Manipulation 2. No library have decade "of production battle-testing, real user feedback, and cross-platform coverage" on day one. So, why their authors created them?
> Including <experimental/simd> pulls in deeply nested template machinery — simd.h, simd_x86.h, simd_builtin.h, and friends. A trivial function computing sin on a SIMD vector takes about 2.2 seconds to compile. The equivalent scalar for-loop? 0.2 seconds.
Would be more interesting if you compare this with precompiled headers and C++20 modules.
> The std::simd version? It emits actual vsqrtps + vmulps because the optimizer can’t perform algebraic simplification through opaque template function calls:
opaque template function calls? What is this?

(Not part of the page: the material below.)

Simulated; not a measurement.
{"formula": "YCoSi", "space_group": "Pnma", "property": "altermagnetism and spin splitting", "method": {"name": "r²SCAN", "program": "The DFT code and BoltzTraP2 26.3.1", "known_error": "Its classing of a given order agreed with a second analysis for all 137 antiferromagnets in our tests, and r²SCAN overstated the largest splitting by 40% in the one metal that we set against photoemission (Yang et al., arXiv:2405.12575)."}, "notes": ["The remaining notes are on the crystal's structure and ground state.", "r²SCAN puts the magnetic metals Cr, Fe and Co too low in energy beside many of their compounds, so one that has been made can seem unstable, most of all where that element is among its competing phases.", "r²SCAN can give a metal moments that are too large, or that the real one lacks, and can choose the wrong order."], "caution": "The crystal's structure or ground state is in some doubt; see the notes after the results.", "values": {"is_altermagnet": true, "largest_spin_moment_within_a_sphere_μB": 1.09, "wave_type": "d", "mean_splitting_in_the_top_1_eV_of_filled_states_eV": 0.041, "mean_splitting_in_the_bottom_1_eV_of_empty_states_eV": 0.06, "largest_splitting_in_those_filled_states_eV": 0.238, "largest_spin_polarisation_of_a_current_percent": 18, "is_clearly_below_other_sorts_of_order": false, "best_other_order_less_best_altermagnet_meV_per_magnetic_atom": 0.9}, "structure": {"cell": {"a": 6.907, "b": 4.207, "c": 6.933}, "sites": [["Y", "4c", 0.0192, 0.25, 0.193], ["Co", "4c", 0.3473, 0.25, 0.9311], ["Si", "4c", 0.194, 0.25, 0.603]], "relaxed_in": "r²SCAN", "starting_structure": "a calculated one from the Materials Project"}, "ground_state": {"method": "r²SCAN", "program": "dft", "energy_above_hull_meV_per_atom": 41, "magnetic_order": "antiferromagnetic"}, "notes_on_the_results": {"notes": ["In the calculated order, spins are parallel out to 4.21 Å, and opposed in all of the Co–Co pairs at 4.27 Å and in none at 5.33 Å. The real crystal's pattern can be another.", "It is an altermagnet, of d-wave type. No translation or inversion takes one spin's atoms to the other's, but a twofold screw rotation does. So the two spins' bands are split, with a sign that changes across two surfaces through Γ. Of the orders that were searched, the best that isn't an altermagnet lies within 4 meV per Co of it, which is too close to rank. An order that alternates from cell to cell is no altermagnet. For each of the 7 distinct ways to double the cell, the one that is most like this order was also run, with no atom moved from this order's own relaxed structure. The lowest of those, which alternates across the (011) planes, lies 15 meV per Co higher. The energy that is given for the best other order counts the lowest of the doubled cells too.", "The splittings leave out spin–orbit coupling, and are between each band and the same band of the other spin at its k-point. A mean splitting is over a mesh of 1,009 k-points that is skewed to keep off the planes where symmetry allows no splitting. The largest splitting found in the top 1 eV of the filled states is 0.24 eV, between −0.62 and −0.39 eV from the Fermi level, at a point near k = (0.28, 0.25, 0.11). Bands are paired in order of energy, which understates a splitting where they cross. By BoltzTraP2, at 300 K and with one relaxation time for both spins, a current is polarised by up to 18%, one way roughly along [1 0 1] and the other way roughly along [1 0 −1]. Here k is in the reciprocal axes of the conventional cell.", "The remaining notes are on the crystal's structure and ground state.", "The crystal lies 41 meV per atom above another structure of this formula, one built by analogy with a form of TbCoSi, in space group P4/nmm."]}, "run_times": {"this_property": ["r²SCAN single point with band energies (12 atoms, 432 k-points, bands at 504 k-points, spin-polarised): 84 s on 16 vCPUs (Intel Xeon).", "BoltzTraP2, band interpolation and Boltzmann transport for one spin (12 atoms, 7 bands, 275 irreducible k-points): 3 s on 16 vCPUs (AMD EPYC).", "r²SCAN single point, 8 runs (spin-polarised): from 17 s to 75 s (both of those: 24 atoms, 96 k-points) on 16 vCPUs, summing to 5.3 min.", "Together these used 1.8 vCPU-hours."]}}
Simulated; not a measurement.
{"formula": "BiTaO4", "space_group": "Pnna", "property": "an insulator's optical gap, which is its quasiparticle gap less the exciton's binding", "method": {"name": "G₀W₀ with the Bethe–Salpeter equation, starting from the crystal as relaxed in r²SCAN", "program": "dft", "as_run": ["Optical gap by G₀W₀ and the Bethe–Salpeter equation, in the DFT code, from r²SCAN's states on its structure from r²SCAN. Spin–orbit coupling, phonons and the ions' screening are left out."], "by_quantity": ["optical gap: G₀W₀ and the Bethe–Salpeter equation, for the lowest exciton, which may be dark or indirect"], "in_general": "The lowest singlet exciton's binding energy is taken off G₀W₀'s gap from r²SCAN, which copper can make 1 eV too low. Spin–orbit coupling, phonons and the ions' screening are left out. The result missed 45 measured optical gaps above 3 eV by 0.4 eV on average, against HSE06's 0.8. It was 0.3 eV too high in d⁰ and f⁰ oxides under 5 eV, probably partly because our basis is incomplete, and averaged 0.3 too low above 5 eV. The DFT code calculates the quasiparticle levels and solves the equation. Our own scripts extrapolate both in k-points and basis, subtract the binding from the gap, and use the Wannier–Mott formula for an exciton that is too wide.", "caveats": ["No parameter was fitted to measurement, but r²SCAN is G₀W₀'s usual start here because it came nearest to measured gaps in tests, which may have included this crystal."]}, "notes": ["Optical gap by G₀W₀ and the Bethe–Salpeter equation, in the DFT code, from r²SCAN's states on its structure from r²SCAN. Spin–orbit coupling, phonons and the ions' screening are left out."], "structure": {"cell": {"a": 5.66, "b": 11.8, "c": 4.984}, "sites": [["Bi", "4c", 0.25, 0, 0.2209], ["Ta", "4d", 0.6363, 0.25, 0.25], ["O", "8e", 0.0848, 0.0977, 0.9123], ["O", "8e", 0.1435, 0.6959, 0.0059]], "relaxed_in": "r²SCAN", "starting_structure": "a measured one from the Crystallography Open Database"}, "values": {"optical_gap_by_G₀W₀_and_the_Bethe–Salpeter_equation_in_eV": 4.29, "energy_of_the_lowest_direct_exciton_by_G₀W₀_and_the_Bethe–Salpeter_equation_in_eV": 4.33, "excess_of_the_least_direct_gap_over_the_band_gap_by_G₀W₀_before_the_exciton_in_eV": 0.05, "binding_energy_of_the_exciton_that_the_optical_gap_counts_in_eV": 0.34, "band_gap_by_G₀W₀_before_the_exciton_in_eV": 4.63, "is_found_to_have_a_dark_or_weak_lowest_exciton_with_no_bright_line_within_0.4_eV_(counted_as_no_if_its_brightness_isn't_calculated)": false}, "notes_on_the_results": {"notes": ["Band gap by G₀W₀: 4.63 eV, indirect, from Γ to a point near k = (0.19, 0, 0). At their nearest, the two edges' k-points lie 0.21 Å⁻¹ apart. The least direct gap is 4.67 eV, at Γ. Other k-points, in another valley or along a flat band, lie so near an edge in energy that whether the gap is direct is too close to tell. Taken at face value, the valence band is 0.04 eV lower at the zone-boundary point k = (0, 0.5, 0) than at Γ. Here k is in the reciprocal axes of the conventional cell.", "On r²SCAN's bands, all moved by one shift, the equation binds the lowest singlet exciton by 0.36 eV below the least direct gap, with an electronic permittivity of 4.93 in the random-phase approximation, after numerical corrections to the 0.38 and 0.36 eV that meshes of 40 and 64 k-points give. On G₀W₀'s own levels, by a run on a coarse mesh, that becomes 0.34 eV.", "The lowest singlet is dark, with an oscillator strength under 0.0001 per nm³. It sets the optical gap all the same, since it can still absorb a little, by itself or with a phonon. The first bright line lies about 104 meV above it.", "Optical gap: 4.29 eV, with a numerical error of about 0.10 eV. The binding energy is taken off the band gap, which lies a little under the least direct one.", "Spin–orbit coupling narrows r²SCAN's gap by 0.27 eV, which isn't included."], "on_the_method": {"uncertainty_of_the_calculation": {"optical gap": "0.1 eV"}}}, "run_times": {"this_calculation": ["G₀W₀@r²SCAN quasiparticle energies with their ground state, 3 runs (24 atoms): from 2.8 min (2 k-points, 860 bands, 100 eV screening cutoff) to 13 min (8 k-points, 860 bands, 100 eV screening cutoff) on 4 vCPUs (Intel Xeon), summing to 23 min.", "G₀W₀@r²SCAN quasiparticle energies with their ground state, 3 runs (24 atoms): from 5.1 min (2 k-points, 1,750 bands, 165 eV screening cutoff) to 21 min (2 k-points, 3,317 bands, 260 eV screening cutoff) on 16 vCPUs, summing to 38 min.", "r²SCAN single point with band energies (24 atoms, 24 k-points, bands at 7 k-points): 18 s on 4 vCPUs (AMD EPYC).", "r²SCAN single point with band energies, 2 runs (24 atoms, 120 k-points): 11 s (bands at 53 k-points) and 14 s (bands at 16 k-points) on 16 vCPUs (AMD EPYC).", "r²SCAN DFPT permittivity and Born charges with their ground state (24 atoms, 48 k-points, 192-point k-mesh for the field's response in a reduced basis): 5.1 min on 16 vCPUs (Intel Xeon).", "BSE@r²SCAN singlet and triplet excitons with their ground state and RPA screening, 4 runs (24 atoms, 25 valence and 12 conduction bands, 267 empty bands in the screening, 50 eV screening cutoff): from 2.1 min (40 k-points) to 6.8 min (64 k-points) on 16 vCPUs, summing to 16 min.", "BSE@r²SCAN singlet and triplet excitons with their ground state and RPA screening (24 atoms, 32 k-points, 40 valence and 35 conduction bands, 872 empty bands in the screening, 110 eV screening cutoff): 6.7 min on 32 vCPUs (AMD EPYC).", "BSE@G₀W₀@r²SCAN singlet exciton with its quasiparticle energies and ground state (24 atoms, 40 k-points, 25 valence and 12 conduction bands, 756 empty bands in the screening, 100 eV screening cutoff): 83 min on 16 vCPUs (Intel Xeon).", "r²SCAN+SOC single point with band energies (24 atoms, 24 k-points, with a search for the band edges over many further k-points): 8.2 min on 16 vCPUs (Intel Xeon).", "Together these used 45 vCPU-hours."]}}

Of course there is 1000 examples when compiler can do better job with scalar loop. And there is 1000 examples when it can't. But, for some reason people do write simd manually. Probably because they want predictable code generation - no massive slowdown on another compiler/another compiler version/another cpu/another one line of loop changed.
> sqrt(x) * sqrt(x)
what compiler would generate with manual simd intrinsincs? I doubt the same as scalar mul.
> The frustrating part is that the problems are well-understood. SIMD programmers have been asking for the same things for years, and none of them are in std::simd.
Show me your proposal with critique of std::simd, if you asking for them. Or at least someone other proposal.
How you can understand that someone asking?
Too many emotional statements in, too little technical details.
> When Google needed portable SIMD for production image and video codecs, they built Highway — not std::simd.
Sure, they left the committee years ago. I am not trying to claim any sort of direct causality, but it sure seems like this is a case where Google's presence on the committee might have prevented shipping boondoggles like this. Modules is another case where I think Google's feedback might have been able to steer the ship in a better direction.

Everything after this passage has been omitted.